Correspondent Banking: Reverse Repos Do the Trick for Ind. Thrift

CB Bancorp in Michigan City, Ind., has carved out a correspondent banking niche buying loans from mortgage banks with agreements to sell them back later.

The $172 million-asset thrift company has bought and sold at least 30,000 loans since it started its mortgage loan reverse repurchase program in 1990, according to president and chief executive Joseph F. Heffernan.

Last quarter, increased activity in the program helped boost the company's net income 35% from a year earlier, to $503,606.

"They've been very successful," said Wayne R. Bopp, an analyst with Stifel, Nicolaus & Co., St. Louis. "They realize they're small, and they've got to be different or do something better to survive."
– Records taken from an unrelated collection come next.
{"formula": "monoclinic Ba2SrTi3O9", "sg": "Cm, no. 8", "xc": "r2SCAN", "remark": "doubtful", "orientationally averaged effective hole mass (harmonic average) [m_0]": 1.216}
{"formula": "orthorhombic ordered CoZnSn0.5Ge0.5", "sg": "Amm2, no. 38", "xc": "PBEsol+DMFT", "largest paramagnetic-state d-shell local moment at long times [Bohr magnetons]": 0.155, "instantaneous d-shell moment (maximum over sites) [Bohr magnetons]": 1.339, "quasiparticle mass renormalisation": 1.295}
{"formula": "tetragonal Co5Al4", "sg": "I4/mmm, no. 139", "case": "(001)-plane biaxial strain: -4.5%", "xc": "LDA", "DOS near E_F (about ±0.2 eV) [states/eV per atom]": 1.175, "spin polarisation in the vicinity of the Fermi level [%]": -38.72, "maximum site-projected spin moment [Bohr magnetons]": 0.609}
{"formula": "cubic ReCo2Ge", "sg": "Fm-3m, no. 225", "xc": "PBEsol", "atomic volume [Å^3/atom]": 12.2}
{"formula": "orthorhombic ordered Sr0.5Ca0.5MgZnGe2", "sg": "C222, no. 21", "case": "[001] axis strained by +2%, remaining dimensions unchanged", "xc": "r2SCAN", "remark": "doubtful", "DOS near E_F (about ±0.2 eV) [states/eV per atom]": 0.235}
{"formula": "triclinic Ag2ZnBr2I2", "sg": "P1, no. 1", "xc": "HSE06", "atomic volume [Å^3/atom]": 34.4}
{"formula": "tetragonal AgCu3Zn4", "sg": "P4/mmm, no. 123", "case": "-1.5% strain applied along the [001] axis", "xc": "r2SCAN", "unit cell dimension a [angstrom]": 3.998, "lattice parameter c [angstrom]": 6.613, "ρ [g/cc]": 8.799, "average nearest-neighbour interatomic distance [angstrom]": 2.563, "maximum distance from Ag to its first-shell neighbors [angstrom]": 2.827}
{"formula": "Hf2NiSi2", "sg": "C2/m", "case": "+1.2% biaxial strain in the (001) plane", "xc": "HSE12s", "atomic volume [Å^3/atom]": 15.7}
{"formula": "rhombohedral GeBr3", "sg": "R-3, no. 148", "xc": "HSE06+D3", "unit cell dimension a [angstrom]": 6.879, "lattice parameter c [angstrom]": 22.61, "ρ [g/cc]": 3.359, "average nearest-neighbour interatomic distance [angstrom]": 2.285}
{"formula": "tetragonal Y2Pb", "sg": "P4/nmm, no. 129", "xc": "PBEsol", "bulk modulus B [GPa]": 59}
{"formula": "tetragonal CsFe2As2", "sg": "I4/mmm, no. 139", "xc": "PET-OMat-S (machine-learned potential)", "atomic volume [Å^3/atom]": 22.4}
{"formula": "tetragonal CuCd2GaS4", "sg": "I-42m, no. 121", "case": "-0.5% strain applied along the [001] axis", "xc": "PBEsol", "calculated bandgap [eV]": 0.59}
{"formula": "tetragonal YAu2Al2", "sg": "I4/mmm, no. 139", "xc": "r2SCAN", "remark": "doubtful: the k-mesh, or the interpolation on it, may be too coarse", "unit cell dimension a [angstrom]": 4.129, "lattice parameter c [angstrom]": 11.53}
{"formula": "stannite Cu2CdSnS4", "sg": "I-42m", "xc": "SOGGA", "atomic volume [Å^3/atom]": 20.5}
{"formula": "Co6HfZr2Si6", "sg": "C2/m", "case": "+5.4% shear strain between [010] and [001]", "xc": "PBEsol", "DOS near E_F (about ±0.4 eV) [states/eV per atom]": 0.589, "E_strain [meV atom⁻¹]": 17.14, "τ [GPa]": 7.729}
{"formula": "V5MnFe4", "sg": "P4/mmm", "case": "+1.5% biaxial strain in the (001) plane", "xc": "MGGAC", "remark": "doubtful", "DOS near E_F (about ±0.2 eV) [states/eV per atom]": 0.805, "spin polarisation in the vicinity of the Fermi level [%]": 34.23, "maximum site-projected spin moment [Bohr magnetons]": 2.067}
{"formula": "rhombohedral CdTl4P4Se", "sg": "R3m, no. 160", "xc": "PET-MAD-S 1.6 (machine-learned potential)", "C44 [GPa]": 16.79, "Poisson's ratio from the Hill-averaged bulk and shear moduli": 0.325, "polycrystalline longitudinal sound velocity [km/s]": 3.458, "polycrystalline shear wave velocity [km/s]": 1.762, "θ_D from the mean sound velocity [K]": 193.8}
{"formula": "monoclinic PbGe2SeTe2", "sg": "Cm, no. 8", "xc": "r2SCAN", "atomic volume [Å^3/atom]": 29.1}
{"formula": "tetragonal Co2IrNi3Ga2", "sg": "P-4m2, no. 115", "case": "(001)-plane biaxial strain: +1.5%", "xc": "PBEsol+SOC", "magnetization M [μB/atom]": 0.53}
{"formula": "hexagonal LaLi3Al2", "sg": "P6/mmm, no. 191", "case": "-0.5% strain applied along the [11-20] axis", "xc": "sX-LDA", "remark": "doubtful: the cells may differ in a second way, such as a distortion that only some of them made, so their differences needn't come from the stated change", "DOS near E_F (about ±0.2 eV) [states/eV per atom]": 0.728}
{"formula": "monoclinic PbTiGe2O7", "sg": "C2, no. 5", "xc": "HSE06", "calculated direct band gap [eV]": 3.784}
{"formula": "cubic TaB12", "sg": "Fm-3m, no. 225", "xc": "BEEF-vdW", "DOS near E_F (about ±0.4 eV) [states/eV per atom]": 0.128, "Hill-averaged shear modulus G_H [GPa]": 178.4, "isotropic Young's modulus in the Voigt–Reuss–Hill (VRH) scheme [GPa]": 430.3, "C11 [GPa]": 391.8, "C12 [GPa]": 169.8, "C44 [GPa]": 245.3}
{"formula": "monoclinic C14H24Ge2", "sg": "C2/m, no. 12", "xc": "rVV10", "atomic volume [Å^3/atom]": 9.7}
{"formula": "rhombohedral W2ZnC", "sg": "R-3m, no. 166", "xc": "mBEEF", "DOS near E_F (about ±0.2 eV) [states/eV per atom]": 0.460, "average Fermi velocity [10⁵ m/s]": 4.243}
{"formula": "Cd8SeTe7", "sg": "R3m", "xc": "r2SCAN", "formation energy from the elements [eV atom⁻¹]": -0.58}
{"formula": "rhombohedral Ti2Te3", "sg": "R-3, no. 148", "case": "(10-10)-plane biaxial strain: -1.5%", "xc": "r2SCAN", "DOS near E_F (about ±0.2 eV) [states/eV per atom]": 0.672, "E_strain [meV atom⁻¹]": 4.076, "mean in-plane stress σ_∥ (positive = tensile) [GPa]": -1.770}
{"formula": "Ti6Fe2Co3Ir", "sg": "I4mm", "case": "-4.5% biaxial strain in the (110) plane", "xc": "r2SCAN", "DOS near E_F (about ±0.4 eV) [states/eV per atom]": 0.584, "spin polarisation in the vicinity of the Fermi level [%]": 51.93, "maximum site-projected spin moment [Bohr magnetons]": 1.404}
{"formula": "tetragonal ordered Cd0.8Zn0.2Se", "sg": "I-4, no. 82", "case": "(001)-plane biaxial strain: -2.4%", "xc": "SevenNet-l3i5+D3(BJ) (machine-learned potential)", "E_strain [meV atom⁻¹]": 4.002, "mean in-plane stress σ_∥ (positive = tensile) [GPa]": -0.987}
{"formula": "orthorhombic HOF", "sg": "P2_12_12_1, no. 19", "xc": "HSE06+D3", "atomic volume [Å^3/atom]": 10.1}
{"formula": "InAl2As3", "sg": "Imm2", "case": "-1% uniaxial strain along [001]", "xc": "r2SCAN", "remark": "doubtful", "m_e* [m_0]": 0.10}
{"formula": "KAgC2", "sg": "P42/mmc", "xc": "LDA", "atomic volume [Å^3/atom]": 22.3}
{"formula": "trigonal ScBi3Sb2Te9", "sg": "P3m1, no. 156", "case": "+1% strain applied along the [11-20] axis", "xc": "HSE06+D3", "unit cell dimension a [angstrom]": 4.299, "lattice parameter c [angstrom]": 30.87, "ρ [g/cc]": 6.894, "average nearest-neighbour interatomic distance [angstrom]": 3.014, "shortest Te–neighbor distance in the first coordination shell [angstrom]": 2.868, "maximum distance from Te to its first-shell neighbors [angstrom]": 3.289}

The reverse repurchase strategy can increase profitability through the interest and fee income that the loans bring in, as well as reduce interest rate risk.

In turn, the mortgage banks get liquidity to make more loans.

It works like this: The bank buys whole single-family residential mortgage loans from mortgage banking firms. The loans are mainly the fixed-rate 30-year variety. It earns interest income from a rate tied to prime while it has the loans. Then, it generates fee income when the loans are resold, usually within 30 days.

"You essentially have taken 30-year mortgages and made them 30-day mortgages," Mr. Heffernan said.

The program is similar to "warehousing," in which banks fund loans made by mortgage banks until they can be sold on the secondary market.

"They kind of put a fancy name on a correspondent relationship," Mr. Bopp said.

However, the twists in CB Bancorp's strategy are the fact that it's a thrift - it owns Community Bank, a federal savings bank - and that it buys the loans itself and gets agreements to resell them, Mr. Bopp said.

One risk to the approach is that if CB Bancorp is unable to resell a loan through its prior agreement, it would have to sell it in the secondary market or put it on its books, which could hurt liquidity.

The company buys loans that meet secondary-market underwriting standards. But the company has not had resale agreements fall through, Mr. Heffernan said..

To limit interest rate exposure, CB Bancorp caps the program's loan investment at 50% of total assets and limits the maximum outstanding loan amount purchased from a single participant.

The success of the program also depends on interest rate and refinancing activity at any given time.

"As 1994 proved, it can go down dramatically, too," Mr. Heffernan said. "It is something if you can live with it giving you more volume in certain years."

As of June 30, mortgage loans purchased under resale agreements totaled $53 million, a $27.8 million increase in three months.

"Last quarter, when rates started coming down, they saw a big buildup," said Michael C. Burton, a securities analyst with the Ohio Co. in Columbus. "Earnings were really strong. A lot of that cash will carry into the next few quarters."

The loan reverse repurchase program arrived at CB Bancorp with Mr. Heffernan in 1989, and the first loans were bought in 1990.

He first orchestrated the strategy in the late 1970s, when he ran Heritage Bank of Oak Lawn, Ill.

The specialty has taken off. When CB Bancorp went public in December 1992, five mortgage banks were involved in the program. In June, there were 56 active participants nationwide.

In 1993, the company expanded the program to include interim construction loans, usually with terms of six months or longer, which totaled about $13.1 million on June 30.

Mr. Heffernan isn't sure why more thrifts aren't doing something similar, but said it may be the cyclical nature of an approach tied to refinancing activity.

Still, the niche has proved profitable to CB Bancorp. As the Ohio Co.'s Mr. Burton put it: "It's hard to be skeptical when you've seen the thing work."